• **ASSIGNMENT 1**
For each statement, answer yes or no as to whether it agrees with the text on the Newport police property room, and quote the words that decide it: (a) The sheriff's office staff counted more than 2,000 cases with no documentation of how the property was disposed. (b) The mayor had not expected the details of the memo. (c) The Newport council is united.
• **ASSIGNMENT 2**
According to the text on the Newport police property room, in which two places are the neighboring agencies with which a contract or merger might be explored?
• **ASSIGNMENT 3**
Using the text on the Newport police property room, explain in one or two sentences why, according to Hutton, nobody beyond Newport police would have reason to know of the room's conditions.

(TEXT SHOWN begins)

Sheriff’s office staff concluded there were 1,138 cases in which property was logged into a records management system but there is no documentation for how it was disposed. Those cases could range from someone notifying police of a found backpack on the street to a criminal case such as a theft or assault.
“Certainly many shortcomings were discovered and it’s our job to get the policies in place and to make this better,” Hill said, later adding: “The report was disturbing.”
Had the sheriff’s office not been asked to provide law enforcement assistance, it’s not clear if or when the property room problems would have been reported. Nobody beyond Newport police would have reason to know of the property room conditions, Hutton said, because departments are not required to submit property or evidence audits for outside review. Adding to the insular nature of police evidence rooms is that fact that one law enforcement agency does not have access to another’s property.
‘A total surprise’
Newport Mayor Tim Geraghty said the memo’s details were “a total surprise to me.” He said he is glad the sheriff’s office discovered the problems and corrections can be made.
“It’s definitely not a good thing and I’m not happy about it,” Geraghty said.
The memo comes as the divided Newport council debates whether to retain a city police department, sign a multi-year contract with the sheriff’s office or explore a contract or merger with neighboring agencies in Cottage Grove or St. Paul Park.

(TEXT SHOWN ends)
(RAW DATA begins)

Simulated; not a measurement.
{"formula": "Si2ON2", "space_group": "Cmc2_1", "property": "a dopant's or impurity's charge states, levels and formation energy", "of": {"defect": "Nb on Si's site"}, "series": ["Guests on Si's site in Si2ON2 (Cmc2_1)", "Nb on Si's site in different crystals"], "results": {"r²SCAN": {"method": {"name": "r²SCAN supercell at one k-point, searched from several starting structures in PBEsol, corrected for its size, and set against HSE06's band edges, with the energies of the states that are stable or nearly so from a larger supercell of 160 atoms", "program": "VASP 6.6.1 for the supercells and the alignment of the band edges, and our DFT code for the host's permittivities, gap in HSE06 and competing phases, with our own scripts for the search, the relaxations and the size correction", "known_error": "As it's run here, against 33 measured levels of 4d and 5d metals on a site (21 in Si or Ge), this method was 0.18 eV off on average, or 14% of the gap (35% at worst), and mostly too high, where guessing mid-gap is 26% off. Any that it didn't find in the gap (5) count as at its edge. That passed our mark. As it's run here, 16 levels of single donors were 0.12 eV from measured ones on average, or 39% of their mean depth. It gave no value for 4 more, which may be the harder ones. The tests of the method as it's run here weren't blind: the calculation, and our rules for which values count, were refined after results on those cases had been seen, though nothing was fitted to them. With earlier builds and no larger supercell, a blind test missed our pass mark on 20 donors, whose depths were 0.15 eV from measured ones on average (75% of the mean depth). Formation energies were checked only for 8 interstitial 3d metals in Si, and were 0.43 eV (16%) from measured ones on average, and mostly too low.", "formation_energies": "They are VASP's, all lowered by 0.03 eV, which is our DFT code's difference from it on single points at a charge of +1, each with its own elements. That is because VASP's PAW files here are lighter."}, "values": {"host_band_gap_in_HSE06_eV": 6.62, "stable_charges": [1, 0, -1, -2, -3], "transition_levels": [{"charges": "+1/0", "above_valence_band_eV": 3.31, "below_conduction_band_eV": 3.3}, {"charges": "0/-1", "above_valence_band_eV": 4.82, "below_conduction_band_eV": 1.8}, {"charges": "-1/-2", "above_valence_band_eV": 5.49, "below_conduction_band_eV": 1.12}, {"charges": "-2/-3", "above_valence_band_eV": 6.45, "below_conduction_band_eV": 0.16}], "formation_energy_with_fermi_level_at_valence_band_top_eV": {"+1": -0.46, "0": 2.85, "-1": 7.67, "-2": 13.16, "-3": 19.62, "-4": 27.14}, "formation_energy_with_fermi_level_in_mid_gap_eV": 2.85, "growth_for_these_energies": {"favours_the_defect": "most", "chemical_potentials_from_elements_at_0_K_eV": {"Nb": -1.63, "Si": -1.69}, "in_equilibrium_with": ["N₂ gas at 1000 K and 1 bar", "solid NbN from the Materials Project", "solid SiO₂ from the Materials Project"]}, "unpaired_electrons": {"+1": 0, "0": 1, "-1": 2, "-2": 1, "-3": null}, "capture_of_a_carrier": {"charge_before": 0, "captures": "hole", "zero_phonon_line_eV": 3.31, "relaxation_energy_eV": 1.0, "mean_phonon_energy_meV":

(RAW DATA ends)
(RAW DATA begins)

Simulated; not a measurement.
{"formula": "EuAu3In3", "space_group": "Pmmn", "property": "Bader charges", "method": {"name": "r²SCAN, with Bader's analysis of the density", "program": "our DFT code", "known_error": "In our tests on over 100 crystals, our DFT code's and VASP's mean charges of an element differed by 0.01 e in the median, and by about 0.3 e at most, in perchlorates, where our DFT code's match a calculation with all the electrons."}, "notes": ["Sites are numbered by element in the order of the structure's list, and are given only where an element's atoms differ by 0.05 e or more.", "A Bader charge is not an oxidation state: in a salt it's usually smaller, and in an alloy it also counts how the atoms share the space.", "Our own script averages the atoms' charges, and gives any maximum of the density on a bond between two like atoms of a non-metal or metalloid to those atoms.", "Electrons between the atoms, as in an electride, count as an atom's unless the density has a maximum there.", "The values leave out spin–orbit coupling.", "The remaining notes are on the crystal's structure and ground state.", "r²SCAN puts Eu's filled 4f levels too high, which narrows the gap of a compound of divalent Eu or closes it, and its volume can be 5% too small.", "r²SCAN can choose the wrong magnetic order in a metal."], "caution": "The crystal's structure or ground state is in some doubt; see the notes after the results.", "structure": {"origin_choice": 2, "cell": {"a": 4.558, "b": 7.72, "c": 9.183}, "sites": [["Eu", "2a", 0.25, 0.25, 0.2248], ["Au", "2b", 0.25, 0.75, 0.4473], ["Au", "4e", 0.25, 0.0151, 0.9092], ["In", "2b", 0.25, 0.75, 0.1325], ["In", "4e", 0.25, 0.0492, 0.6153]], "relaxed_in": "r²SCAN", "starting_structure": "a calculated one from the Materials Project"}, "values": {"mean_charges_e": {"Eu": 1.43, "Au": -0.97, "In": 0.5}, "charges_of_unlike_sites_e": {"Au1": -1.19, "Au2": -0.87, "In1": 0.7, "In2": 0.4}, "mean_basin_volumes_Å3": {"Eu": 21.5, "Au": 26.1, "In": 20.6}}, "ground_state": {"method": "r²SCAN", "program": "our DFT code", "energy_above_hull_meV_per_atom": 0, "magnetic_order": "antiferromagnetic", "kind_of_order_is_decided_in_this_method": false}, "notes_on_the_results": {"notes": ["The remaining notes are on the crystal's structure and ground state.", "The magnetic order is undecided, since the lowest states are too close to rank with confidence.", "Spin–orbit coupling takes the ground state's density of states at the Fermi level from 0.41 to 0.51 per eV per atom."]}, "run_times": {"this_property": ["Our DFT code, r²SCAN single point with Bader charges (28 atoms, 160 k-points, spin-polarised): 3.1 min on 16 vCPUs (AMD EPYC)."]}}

(RAW DATA ends)

• **EXERCISE OUTPUT 1**
(a) No: "there were 1,138 cases in which property was logged into a records management system but there is no documentation for how it was disposed". (b) Yes: "a total surprise to me". (c) No: "the divided Newport council".

• **EXERCISE OUTPUT 2**
Cottage Grove and St. Paul Park.

• **EXERCISE OUTPUT 3**
Departments are not required to submit property or evidence audits for outside review.